All five lines guarantee 15-minute headways on weekdays from 8 am to 6 pm, with longer waits at other times. In some cases this involved adding a few trips to meet the standard. The Red Line (to the Amtrak station) also achieves 15 minute headways on Saturdays. WTA and the City of Bellingham have also worked to give signal priority to buses on certain segments of the system.
Each of these lines (Red, Blue, Green, Gold, and Plum, map (.pdf) here) have distinctive signage. Unfortunately, “the fleet is not big enough” to allow the buses themselves to be distinctively marked, according to WTA spokesperson Maureen McCarthy. There are also some other routes that share part of a go line’s path, resulting in some potential confusion.
In spite of these problems, the Go lines have been a hit. For instance, according to McCarthy, ridership on components of the Green Line increased 260% after the go line was introduced. Indeed, in 2008 WTA had the highest ridership increase among small and medium-size systems in the nation (32%), and in 2009 experienced a 5% increase in an environment where most transit agencies had significant decreases.

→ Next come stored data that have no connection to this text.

Computed values

LaScO3 in Pnma (on the lattice of LaLuO3) was studied in PBEsol, where its mean nearest-neighbor separation equals 2.212 Å and its Sc-site bond length averaged over the 6 nearest neighbours equals 2.174 Å. Within PBE+D3(BJ), Nb2Se3Te in P-3m1 (P-3m1 order with 20% unlike pairs) is found to have a density ρ of 7.094 g cm⁻³, a mean nearest-neighbor separation of 2.623 Å, a cell parameter a of 3.466 Å and a c-axis lattice parameter of 24.76 Å. A freestanding sheet of In2SbBr was studied in PBEsol, where its computed lowest direct bandgap equals 1.367 eV. ScBiTi2O6 in R3 was studied in MACE-MPA-0 (machine-learned potential), where its stiffness matrix element C44 equals 44.47 GPa, its Poisson's ratio (Voigt–Reuss–Hill average) equals 0.375, its polycrystalline longitudinal elastic wave velocity v_l equals 5.896 km s⁻¹, its S-wave velocity of the polycrystalline material equals 2.639 km s⁻¹ and its θ_D from elastic constants equals 386.5 K. Within PBE, ZrTa2Mn3Si6 in Immm is found to have a cell parameter a of 5.080 Å, a b of 7.731 Å and a c-axis lattice parameter of 16.87 Å. Mg3STe2 in I-4m2 was studied in MACE-MPA-0 (machine-learned potential), where its bulk elastic modulus equals 42 GPa. Within r²SCAN+rVV10, K5AgTe3 in P-62m is found to have an average electron effective mass of 0.27 mₑ. MoAs in I41md (+0.5% biaxial strain in the (001) plane) was studied in PBEsol, where its electronic density of states near the Fermi level (within about 0.2 eV) equals 0.700 states/eV per atom, its Fermi-surface average of v_F equals 3.472 10⁵ m/s, its strain energy per atom equals 0.783 meV atom⁻¹ and its avg. in-plane stress (+ = tension) equals 1.614 GPa.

| crystal | symmetry | system | method | ε$_{∞}$ (scissor-corrected to the HSE06 gap) | ε$_{static}$ (E$_{g}$ widened to the HSE06 value) |
|---|---|---|---|---|---|
| MoSe2 | R3m | carriers: electrons | PBEsol, with the gap widened to HSE06's | 13.2 | 13.7 |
compound  symmetry  system  functional  remark  result
ZnAu  R-3m  2 + 2 superlattice  GGA-PBEsol  -  product of resistivity and electron mean free path along the c direction 12.44 10⁻¹⁶ Ω m²
YLa  P-3m1, #164  -  GGA-PBEsol  -  product of resistivity and electron mean free path along the c direction 9.658 10⁻¹⁶ Ω m²; Poisson's ratio (Voigt–Reuss–Hill average) 0.287; longitudinal sound speed in the polycrystalline material 3.109 km/s; aggregate shear-wave velocity VS 1.698 km/s; elastic Debye temperature θD 176.1 K
BeCu2  I4/mmm, #139  -  SCAN+rVV10  -  product of resistivity and electron mean free path along the c direction 8.490 10⁻¹⁶ Ω m²
LiNiP  P4/nmm  on the lattice of RhNiP  GGA-PBEsol  -  product of resistivity and electron mean free path along the c direction 10.47 10⁻¹⁶ Ω m²
ZrO  P-62m, #189  keeping the TiO lattice  r²SCAN  -  product of resistivity and electron mean free path along the c direction 75.00 10⁻¹⁶ Ω m²
Mg2RhAl3  R-3m, #166  -  r²SCAN  -  product of resistivity and electron mean free path along the c direction 15.22 10⁻¹⁶ Ω m²
Ba2SrSc  P4mm, #99  -  GGA-PBEsol  doubtful: two programs disagree under PBEsol  product of resistivity and electron mean free path along the c direction 27.99 10⁻¹⁶ Ω m²
CdCuZn2  P4/mmm, #123  -  r²SCAN  -  product of resistivity and electron mean free path along the c direction 12.54 10⁻¹⁶ Ω m²
Ag5Cu  P-3m1, #164  -  r²SCAN  -  product of resistivity and electron mean free path along the c direction 8.857 10⁻¹⁶ Ω m²
Sc2PtAg  P4/mmm, #123  -  GGA-PBEsol  -  product of resistivity and electron mean free path along the c direction 8.696 10⁻¹⁶ Ω m²
HfTa3P2  I4mm  -  GGA-PBEsol  -  product of resistivity and electron mean free path along the c direction 12.40 10⁻¹⁶ Ω m²
La2Ir3Ga  R-3m  -  r²SCAN  -  product of resistivity and electron mean free path along the c direction 23.33 10⁻¹⁶ Ω m²
Ta2VC2  R-3m, #166  -  GGA-PBEsol  -  product of resistivity and electron mean free path along the c direction 10.47 10⁻¹⁶ Ω m²
Hf2TiC2  R-3m, #166  -  r²SCAN  -  product of resistivity and electron mean free path along the c direction 24.47 10⁻¹⁶ Ω m²
Hf2NbC3  P-3m1, #164  -  r²SCAN  -  product of resistivity and electron mean free path along the c direction 14.92 10⁻¹⁶ Ω m²
Sr2Ir2GaSn  P4mm, #99  -  r²SCAN  -  product of resistivity and electron mean free path along the c direction 28.53 10⁻¹⁶ Ω m²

1. Ag2Cr2O7 (P-1): HSE06 theoretical smallest direct gap 2.55 eV, theoretical Eg^SOC 2.46 eV
2. Ba2PdSn3 (#69): r2SCAN shear modulus 22.5 GPa, Young's modulus 57.5 GPa, Poisson ratio 0.28, calculated density 6.15 g/cm3, bulk modulus 40.0 GPa, A^U 0.39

Simulation summary

crystal	system	method	remark	ionization energy [eV]
WS₂	two-dimensional crystal, parallel-stacked bilayer, S on top of W	HSE06@PBE	doubtful	5.5
MoS₂	two-dimensional crystal, bilayer, one layer rotated by 180°, S directly above Mo	LDA	-	5.6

Calculated properties

Bi2CSbSc5 (P4/mmm, tetragonal) was studied in r2SCAN meta-GGA, where its real part of the relative permittivity at 633 nm equals 7.4 and its imaginary part of the relative permittivity at 633 nm equals 13.

In8Sn3 (C2/m, monoclinic) was studied in r2SCAN meta-GGA, where its real part of the relative permittivity at 633 nm equals -38 and its imaginary part of the relative permittivity at 633 nm equals 24.

LiPd (P-6m2) was studied in r2SCAN meta-GGA, where its real part of the relative permittivity at 633 nm equals -4.0 and its imaginary part of the relative permittivity at 633 nm equals 7.1.

Cu3PdPt (C2/m, monoclinic) was studied in r2SCAN meta-GGA, where its real part of the relative permittivity at 633 nm equals -11 and its imaginary part of the relative permittivity at 633 nm equals 19.

HfPt2Au (Pmmn) was studied in r2SCAN meta-GGA, where its real part of the relative permittivity at 633 nm equals 6.1 and its imaginary part of the relative permittivity at 633 nm equals 21.

FeNi2 (Cmcm, orthorhombic) was studied in r2SCAN meta-GGA, where its real part of the relative permittivity at 633 nm equals -4.0 and its imaginary part of the relative permittivity at 633 nm equals 30.

Within r2SCAN meta-GGA, B2Ir7Sc3 (Cmmm, orthorhombic) is found to have a real part of the relative permittivity at 633 nm of 8.7 and an imaginary part of the relative permittivity at 633 nm of 22.

Within r2SCAN meta-GGA, Ag2Ga2Mg (C2/m, monoclinic) is found to have a real part of the relative permittivity at 633 nm of -19 and an imaginary part of the relative permittivity at 633 nm of 21.

Ge2IrPdSr (I-4m2, tetragonal) was studied in r2SCAN meta-GGA, where its real part of the relative permittivity at 633 nm equals -3.0 and its imaginary part of the relative permittivity at 633 nm equals 13.

In4GaBi2 (Cmmm) was studied in r2SCAN+rVV10, where its real part of the relative permittivity at 633 nm equals -25 and its imaginary part of the relative permittivity at 633 nm equals 21.

Bi2Cu2O4ScSe2 (I4/mmm, tetragonal) was studied in r2SCAN+rVV10, where its real part of the relative permittivity at 633 nm equals 6.4 and its imaginary part of the relative permittivity at 633 nm equals 1.5.

Within r2SCAN meta-GGA, ordered ZnGa1.75Al0.25 (P-3m1, trigonal) is found to have a real part of the relative permittivity at 633 nm of -28 and an imaginary part of the relative permittivity at 633 nm of 32.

compound; space group; case; functional; result
alpha-calcium difluoride; -; v_Ca⁰, 24-atom cell, F-rich; LDA; formation energy 2.2 eV
Na₆ZnSe₂S₂; Cmc2₁, #36; -; PBEsol; volume 23 Å³ per atom
beta-trisilicon tetranitride; -; (0001) face, 5.9 Å film; PBEsol; ionization potential 6.2 eV
gallium mononitride; -; Gaᵢ⁰, 36-atom cell; WC; "net spin moment of the cell 0.923 μB; largest spin moment on one atom 0.112 μB"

First-principles data

crystal, space group, method, θD^el [K], expt.
TiTaCN, No. 156, DFT-PBEsol, 606.5, -
lutecium (Lu), No. 194, DFT-PBEsol, 200.2, "Debye temperature 185 K (0 K, from elastic constants)"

First-principles data

compound & space group & theory & result \\
\hline
F$_5$NiSr & P2$_1$2$_1$2$_1$ & r2SCAN+U shifted to the HSE06 gap & refractive index for 589 nm light polarised parallel to the a-axis 1.71; RI at 589 nm (along b) 1.68; refractive index at 589 nm for light polarized along c 1.75 \\
K$_3$NS$_2$O$_6$·H$_2$O & P$\bar{1}$ & r2SCAN shifted to the HSE06 gap & refractive index (589 nm, 48° from c) 1.55; refractive index (589 nm, 42° from c) 1.57; refractive index for 589 nm light polarised at an angle of 17° to the b-axis 1.58 \\
Ca$_2$F$_7$Ga & Pnma & r2SCAN shifted to the HSE06 gap & refractive index for 589 nm light polarised parallel to the a-axis 1.44; RI at 589 nm (along b) 1.44; refractive index at 589 nm for light polarized along c 1.46 \\
BaY2S4 & Pnma & r2SCAN+rVV10 shifted to the HSE06 gap & refractive index for 589 nm light polarised parallel to the a-axis 2.42; RI at 589 nm (along b) 2.47; refractive index at 589 nm for light polarized along c 2.46 \\
Br$_4$Ca$_2$Cl$_3$Cs$_3$ & Immm & r2SCAN+rVV10 shifted to the HSE06 gap & refractive index for 589 nm light polarised parallel to the a-axis 1.70; RI at 589 nm (along b) 1.71; refractive index at 589 nm for light polarized along c 1.71 \\
AlNaO$_5$U & C2/c & r2SCAN shifted to the HSE06 gap & RI at 589 nm (along b) 1.91; n(589 nm) at 9° from the a axis 1.92; RI at 589 nm (close to the ab-plane normal) 1.97 \\
Er$_2$S$_5$Zr & Pnma & r2SCAN shifted to the HSE06 gap & refractive index for 589 nm light polarised parallel to the a-axis 3.03; RI at 589 nm (along b) 3.12; refractive index at 589 nm for light polarized along c 3.03 \\
Mg$_2$Rb$_3$Se$_6$U & C2/m & r2SCAN+rVV10 shifted to the HSE06 gap & refractive index n for 589 nm light polarised normal to (001) 2.37; n(589 nm) at 32° from the a axis 2.58; refractive index for 589 nm light polarised at an angle of 32° to the b-axis 2.59 \\
Br$_6$SrTbTl & P$\bar{3}$1c & r2SCAN+rVV10 shifted to the HSE06 gap & refractive index at 589 nm (E ⊥ c) 1.90; refractive index at 589 nm for light polarized along c 1.88 \\
CsGeI$_6$Nd & P312 & r2SCAN+rVV10 shifted to the HSE06 gap & refractive index at 589 nm (E ⊥ c) 2.24; refractive index at 589 nm for light polarized along c 2.16 \\
AuCsSe$_2$ & Cmcm & r2SCAN+rVV10 shifted to the HSE06 gap & refractive index for 589 nm light polarised parallel to the a-axis 1.82; RI at 589 nm (along b) 2.58; refractive index at 589 nm for light polarized along c 3.33 \\
C$_6$H$_9$BBr$_3$P & P2$_1$/c & r2SCAN+rVV10 shifted to the HSE06 gap & index of refraction at 589 nm approximately perpendicular to the bc-plane 1.79; RI at 589 nm (along b) 1.79; refractive index (589 nm, 10° from c) 1.83 \\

compound	space group	system	functional	remark	result
orthorhombic WRe₃O₁₂	Pmm2, no. 25	-	BLYP	doubtful	near-Fermi-level density of states (DOS, window half-width ≈ 0.4 eV) 0.339 states/eV per atom
W2V2Se3Te5	P3m1	spins ferromagnetic	rev-vdW-DF2	-	near-Fermi-level density of states (DOS, window half-width ≈ 0.4 eV) 0.396 states/eV per atom; spin polarization near E_F -22.01 %; maximum spin magnetic moment on a single atom 0.810 μ_B
WMoS2Te2	Pm	+1.6% uniaxial strain along [010], other dimensions held	vdW-DF-cx	-	near-Fermi-level density of states (DOS, window half-width ≈ 0.4 eV) 0.325 states/eV per atom
monoclinic W₄GeSi₇	Pm, no. 6	-	DFT-PBE	-	near-Fermi-level density of states (DOS, window half-width ≈ 0.4 eV) 0.153 states/eV per atom
monoclinic SnSi₉C₂	Cm, no. 8	-	SCAN	-	near-Fermi-level density of states (DOS, window half-width ≈ 0.4 eV) 0.099 states/eV per atom
monoclinic HfTi₃Si₄	P2₁/m, no. 11	30% unlike-species pairs, P21/m ordering	LAK	-	near-Fermi-level density of states (DOS, window half-width ≈ 0.4 eV) 0.337 states/eV per atom
tetragonal Ca₃Cu₂O₄Cl₂	I4/mmm, no. 139	biaxially strained by +1% in the (001) plane	PW91	doubtful	near-Fermi-level density of states (DOS, window half-width ≈ 0.4 eV) 0.153 states/eV per atom
tetragonal TaNbRu₂	P4mm, no. 99	biaxially strained by +4.5% in the (110) plane	r2SCAN+D3(BJ)-ATM	-	near-Fermi-level density of states (DOS, window half-width ≈ 0.4 eV) 0.766 states/eV per atom
trigonal Sn₄S₄Se₃Te	P3m1, no. 156	uniaxial [112̄0] strain of +2%	DFT (LDA)	-	near-Fermi-level density of states (DOS, window half-width ≈ 0.4 eV) 0.172 states/eV per atom
trigonal Pt₅S₇Se₃	P3m1, no. 156	30% unlike-species pairs, P3m1 ordering	rev-vdW-DF2	-	near-Fermi-level density of states (DOS, window half-width ≈ 0.4 eV) 0.174 states/eV per atom; total energy minus that of the P3m1 configuration in which 20% of pairs are unlike -0.744 meV atom⁻¹
hexagonal Nb₃Ti₂Si₃	P6₃/mcm, no. 193	keeping the Zr₃Ti₂Si₃ lattice	DFT (LDA)	-	near-Fermi-level density of states (DOS, window half-width ≈ 0.4 eV) 0.972 states/eV per atom
Si7C4Ge3	Cm	+1.5% uniaxial strain along [001]	DFT-PBE	-	near-Fermi-level density of states (DOS, window half-width ≈ 0.4 eV) 0.134 states/eV per atom; strain energy 1.296 meV atom⁻¹; uniaxial stress (tension positive) 2.237 GPa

Like virtually all other transit agencies, WTA is facing a funding crisis. Fortunately, they currently only assess a 0.6% sales tax, giving them room to raise more funding without involving the legislature. There is a ballot measure in April that seeks to raise taxes to 0.8% to simply maintain existing service. Polls indicate this measure is likely to pass.
Smaller agencies are often a good source of innovation in simple and low-cost ways to improve service by making it easier to use and understand. Here in King County, we already a suffer from a surfeit of bus brands, and it’s not clear we need another one. However, the Metro bus system is virtually incomprehensible due to the glut of peak-only and otherwise not-that-useful routes. Some effort to highlight more broadly useful routes (like the 15-minute map that Oran has been tinkering with) would make the system more usable for newcomers.